As the world prepares to observe yet another Environment Day, our thoughts turn to Mahatma Gandhi, who, without ever using any of the modern jargons, was perhaps the greatest 'environmentalists' of our times. Gandhi knew that unless man lived in harmony with nature and unless he stopped exploiting nature he would certainly tread the path of destruction. In his own way, he talked of conservation and sustainability. His frame of non-violence comprehended non-violence to nature as much as to man.
In this column, we would like to take you twenty two years back in time, to a little village called Gopeshwar nestling in the Himalayas which saw the birth of a great movement - the Chipko.
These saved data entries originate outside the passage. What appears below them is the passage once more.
First-principles data

MACE-MPA-0 (machine-learned potential) run on MgSc2O4 (space group Fd-3m) finished: formation energy = -3.43 eV/atom
LDA run on tin carbide (space group P6_3mc) finished: volume = 15.9 Å³/atom
PBEsol run on diamond cubic silicon (space group Fd-3m) finished: shear modulus (Hill average) = 61.22 GPa, Young's modulus (Hill average) = 150.8 GPa, elastic constant C11 = 156.2 GPa, elastic constant C12 = 62.37 GPa, elastic constant C44 = 73.17 GPa [experiment: shear modulus 66.5 GPa, Young's modulus 165 GPa, C11 166 GPa (diamond, ultrasonic wave propagation), C12 63.9 GPa (cubic, single crystal, 298 K), C44 79.6 GPa (cubic, single crystal, 298 K)]
PBEsol run on Fe2Ru3Ni3 (space group Pmmm), -2.4% uniaxial strain along [010] finished: magnetic moment = 0.77 μB/atom
SevenNet-0 (machine-learned potential) run on manganese vanadium bismuth bromide MnVBi2Br2 (space group Pm) (remark: not the ground state) finished: shear modulus (Hill average) = 11.10 GPa, Young's modulus (Hill average) = 29.70 GPa
MS2 run on CuBiTeCl2 (space group Cmcm) (remark: doubtful: it includes the strain energy of another functional's geometry) finished: formation energy = -0.44 eV/atom
r2SCAN run on ruthenium germanide Ru2Ge3 (space group P-4c2), (001) plane strained biaxially by +1.5%, remaining dimensions unchanged finished: electron effective mass = 2.16 m_e
LDA run on ordered GeS0.25Se0.25Te0.5, 2D form, in-plane ε_xx = ε_yy = +1% finished: electron effective mass = 0.17 m_e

Chipko! When the District Magistrate first heard the word, he smirked. But he could not laugh it away, knowing the strength of the Dashauli Gram Swarajya Sangh of Gopeshwar. The chief aim and objective of the Sangh was to stop the abuse of forests of Uttarakhand by contractors from plains and instead, use the forest resources for giving productive job opportunities to the local people.
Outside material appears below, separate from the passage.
Computed values

DFT-PBEsol gives orthorhombic ScCo₂CSi (#42) an average volume per atom of 10.9 Å³/atom.
SG4 predicts that hexagonal FrScS₂ (#194) has a static dielectric constant of 15.6.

It is no surprise that Chipko should be inspired by Gandhian ideals. The leader of the Chipko movement was Chandi Prasad Bhatt who belongs to the Gandhian school of thought.
The Symon Company of Allahabad, a manufacturer of sports goods, had been allotted some ash trees from the Mangal Forest which was barely 13 kilometers away from Gopeshwar. The Sangh resolved to fight for the rights of the people. Each passing day brought near the confrontation when the agents of the Symon Company were to come and take away the sanctioned trees.
In spite of warnings from the top, the policies and plans being pursued in the forests remained the same. After reading newspaper reports of the Indian floods due to rapid felling of trees, Miss Slade (Gandhiji's well known British disciple Mira Behn) wrote in an English daily of New Delhi expressing her concern. But who was there to listen?
In April 1973, a public meeting was held in the Dashauli Gram Swarajya Sangh's courtyard to decide on direct action against the Symon Company. The question was the same in every village, "How can we save the trees from being axed ?" That was the moment Chandi Prasad had been waiting for. "You can save the forest by cling to the trees, and dare them to let their axes fall on your backs, " he said. Startled at his suggestion one of the villagers exclaimed, "Can we really save such a big forest from being felled?" Chandi Prasad did not say anything. He was well aware that ultimately the success of the Chipko action depended on them. It took a while, but the meeting finally accepted the suggestion, though the village women sitting in the back kept laughing at the word "Chipko". Little did they know then that, one day, they the women, would have a great hand in saving the by holding them in their protective embrace.